INSTRUCTIONS FOR THE TASK: The records below are to be duplicated character for character.

[Start of Attachment]

{"formula": "indium antimonide", "measured": "Knoop hardness = 223 kgf/mm² (zincblende, 300 K), longitudinal speed of sound = 3.8 km/s, transverse speed of sound = 1.91 km/s (293 K), Debye temperature = 200 K (calorimetric, limit at 0 K)", "xc": "GGA-PBE", "calculated Vickers hardness (empirical relation) [GPa]": 2.998, "polycrystalline P-wave velocity [km s⁻¹]": 3.430, "transverse acoustic velocity vT in polycrystalline form [km s⁻¹]": 1.913, "Debye temperature (elastic) [K]": 191.7}
{"formula": "alpha-Sn", "sg": "Fd-3m", "measured": "Debye temperature = 210 K (gray); Sn (I41/amd): Vickers hardness = 5 kgf/mm² (typical value), longitudinal speed of sound = 3.32 km/s (293 K, isotropic solid), transverse speed of sound = 1.67 km/s (293 K, isotropic solid)", "xc": "PET-OMAD-S (machine-learned potential)", "calculated Vickers hardness (empirical relation) [GPa]": 2.787, "polycrystalline P-wave velocity [km s⁻¹]": 3.424, "transverse acoustic velocity vT in polycrystalline form [km s⁻¹]": 1.805, "Debye temperature (elastic) [K]": 184.0}
{"formula": "germanium", "measured": "Knoop hardness = 780 kgf/mm², or 7.65 GPa (diamond, 300 K), longitudinal speed of sound = 5400 m/s (low frequency), transverse speed of sound = 3.2 km/s (cubic), Debye temperature = 360 K (3-layer polytype, calorimetric, fitted where Cm = half of 3R)", "xc": "PET-OMat-S (machine-learned potential)", "calculated Vickers hardness (empirical relation) [GPa]": 6.331, "polycrystalline P-wave velocity [km s⁻¹]": 4.708, "transverse acoustic velocity vT in polycrystalline form [km s⁻¹]": 2.888, "Debye temperature (elastic) [K]": 329.1}
{"formula": "gallium antimonide", "measured": "Knoop hardness = 4.4 GPa, longitudinal speed of sound = 4.3 km/s, transverse speed of sound = 2.52 km/s, Debye temperature = 265 K (bulk value)", "xc": "PBE+D3(BJ)", "calculated Vickers hardness (empirical relation) [GPa]": 4.676, "polycrystalline P-wave velocity [km s⁻¹]": 4.088, "transverse acoustic velocity vT in polycrystalline form [km s⁻¹]": 2.386, "Debye temperature (elastic) [K]": 255.8}
{"formula": "BC8 silicon", "measured": "Debye temperature = 517 K (polycrystal, calorimetric, low-temperature heat capacity); Si (Fd-3m): Vickers hardness = 11.7 GPa (175 g load), longitudinal speed of sound = 9.04 km/s, transverse speed of sound = 5.39 km/s (single crystal)", "xc": "RPBE", "remark": "doubtful", "calculated Vickers hardness (empirical relation) [GPa]": 8.990, "polycrystalline P-wave velocity [km s⁻¹]": 8.022, "transverse acoustic velocity vT in polycrystalline form [km s⁻¹]": 4.905, "Debye temperature (elastic) [K]": 605.9}
{"formula": "gallium arsenide", "measured": "Knoop hardness = 750 kgf/mm² (300 K), longitudinal speed of sound = 5.15 km/s (acoustic velocity for backward Brillouin scattering), transverse speed of sound = 3.35 km/s (single crystal, 300 K, piezoelectrically active shear mode), Debye temperature = 355 K (zincblende)", "xc": "PET-OMat-S (machine-learned potential)", "calculated Vickers hardness (empirical relation) [GPa]": 5.761, "polycrystalline P-wave velocity [km s⁻¹]": 4.670, "transverse acoustic velocity vT in polycrystalline form [km s⁻¹]": 2.752, "Debye temperature (elastic) [K]": 315.5}
{"formula": "InB3P4", "sg": "P-43m", "xc": "revTPSS", "remark": "doubtful", "calculated Vickers hardness (empirical relation) [GPa]": 10.97, "polycrystalline P-wave velocity [km s⁻¹]": 7.543, "transverse acoustic velocity vT in polycrystalline form [km s⁻¹]": 4.370, "Debye temperature (elastic) [K]": 588.3}
{"formula": "Al4N3P", "sg": "P-43m", "xc": "PET-OMAD-S (machine-learned potential)", "calculated Vickers hardness (empirical relation) [GPa]": 10.90, "polycrystalline P-wave velocity [km s⁻¹]": 9.247, "transverse acoustic velocity vT in polycrystalline form [km s⁻¹]": 4.932, "Debye temperature (elastic) [K]": 704.0}
{"formula": "ordered Sn0.5Ge0.5", "sg": "F-43m", "xc": "GGA-PBE", "calculated Vickers hardness (empirical relation) [GPa]": 4.375, "polycrystalline P-wave velocity [km s⁻¹]": 3.992, "transverse acoustic velocity vT in polycrystalline form [km s⁻¹]": 2.336, "Debye temperature (elastic) [K]": 248.4}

[End of Attachment]

EXERCISE RESPONSE:
{"formula": "indium antimonide", "measured": "Knoop hardness = 223 kgf/mm² (zincblende, 300 K), longitudinal speed of sound = 3.8 km/s, transverse speed of sound = 1.91 km/s (293 K), Debye temperature = 200 K (calorimetric, limit at 0 K)", "xc": "GGA-PBE", "calculated Vickers hardness (empirical relation) [GPa]": 2.998, "polycrystalline P-wave velocity [km s⁻¹]": 3.430, "transverse acoustic velocity vT in polycrystalline form [km s⁻¹]": 1.913, "Debye temperature (elastic) [K]": 191.7}
{"formula": "alpha-Sn", "sg": "Fd-3m", "measured": "Debye temperature = 210 K (gray); Sn (I41/amd): Vickers hardness = 5 kgf/mm² (typical value), longitudinal speed of sound = 3.32 km/s (293 K, isotropic solid), transverse speed of sound = 1.67 km/s (293 K, isotropic solid)", "xc": "PET-OMAD-S (machine-learned potential)", "calculated Vickers hardness (empirical relation) [GPa]": 2.787, "polycrystalline P-wave velocity [km s⁻¹]": 3.424, "transverse acoustic velocity vT in polycrystalline form [km s⁻¹]": 1.805, "Debye temperature (elastic) [K]": 184.0}
{"formula": "germanium", "measured": "Knoop hardness = 780 kgf/mm², or 7.65 GPa (diamond, 300 K), longitudinal speed of sound = 5400 m/s (low frequency), transverse speed of sound = 3.2 km/s (cubic), Debye temperature = 360 K (3-layer polytype, calorimetric, fitted where Cm = half of 3R)", "xc": "PET-OMat-S (machine-learned potential)", "calculated Vickers hardness (empirical relation) [GPa]": 6.331, "polycrystalline P-wave velocity [km s⁻¹]": 4.708, "transverse acoustic velocity vT in polycrystalline form [km s⁻¹]": 2.888, "Debye temperature (elastic) [K]": 329.1}
{"formula": "gallium antimonide", "measured": "Knoop hardness = 4.4 GPa, longitudinal speed of sound = 4.3 km/s, transverse speed of sound = 2.52 km/s, Debye temperature = 265 K (bulk value)", "xc": "PBE+D3(BJ)", "calculated Vickers hardness (empirical relation) [GPa]": 4.676, "polycrystalline P-wave velocity [km s⁻¹]": 4.088, "transverse acoustic velocity vT in polycrystalline form [km s⁻¹]": 2.386, "Debye temperature (elastic) [K]": 255.8}
{"formula": "BC8 silicon", "measured": "Debye temperature = 517 K (polycrystal, calorimetric, low-temperature heat capacity); Si (Fd-3m): Vickers hardness = 11.7 GPa (175 g load), longitudinal speed of sound = 9.04 km/s, transverse speed of sound = 5.39 km/s (single crystal)", "xc": "RPBE", "remark": "doubtful", "calculated Vickers hardness (empirical relation) [GPa]": 8.990, "polycrystalline P-wave velocity [km s⁻¹]": 8.022, "transverse acoustic velocity vT in polycrystalline form [km s⁻¹]": 4.905, "Debye temperature (elastic) [K]": 605.9}
{"formula": "gallium arsenide", "measured": "Knoop hardness = 750 kgf/mm² (300 K), longitudinal speed of sound = 5.15 km/s (acoustic velocity for backward Brillouin scattering), transverse speed of sound = 3.35 km/s (single crystal, 300 K, piezoelectrically active shear mode), Debye temperature = 355 K (zincblende)", "xc": "PET-OMat-S (machine-learned potential)", "calculated Vickers hardness (empirical relation) [GPa]": 5.761, "polycrystalline P-wave velocity [km s⁻¹]": 4.670, "transverse acoustic velocity vT in polycrystalline form [km s⁻¹]": 2.752, "Debye temperature (elastic) [K]": 315.5}
{"formula": "InB3P4", "sg": "P-43m", "xc": "revTPSS", "remark": "doubtful", "calculated Vickers hardness (empirical relation) [GPa]": 10.97, "polycrystalline P-wave velocity [km s⁻¹]": 7.543, "transverse acoustic velocity vT in polycrystalline form [km s⁻¹]": 4.370, "Debye temperature (elastic) [K]": 588.3}
{"formula": "Al4N3P", "sg": "P-43m", "xc": "PET-OMAD-S (machine-learned potential)", "calculated Vickers hardness (empirical relation) [GPa]": 10.90, "polycrystalline P-wave velocity [km s⁻¹]": 9.247, "transverse acoustic velocity vT in polycrystalline form [km s⁻¹]": 4.932, "Debye temperature (elastic) [K]": 704.0}
{"formula": "ordered Sn0.5Ge0.5", "sg": "F-43m", "xc": "GGA-PBE", "calculated Vickers hardness (empirical relation) [GPa]": 4.375, "polycrystalline P-wave velocity [km s⁻¹]": 3.992, "transverse acoustic velocity vT in polycrystalline form [km s⁻¹]": 2.336, "Debye temperature (elastic) [K]": 248.4}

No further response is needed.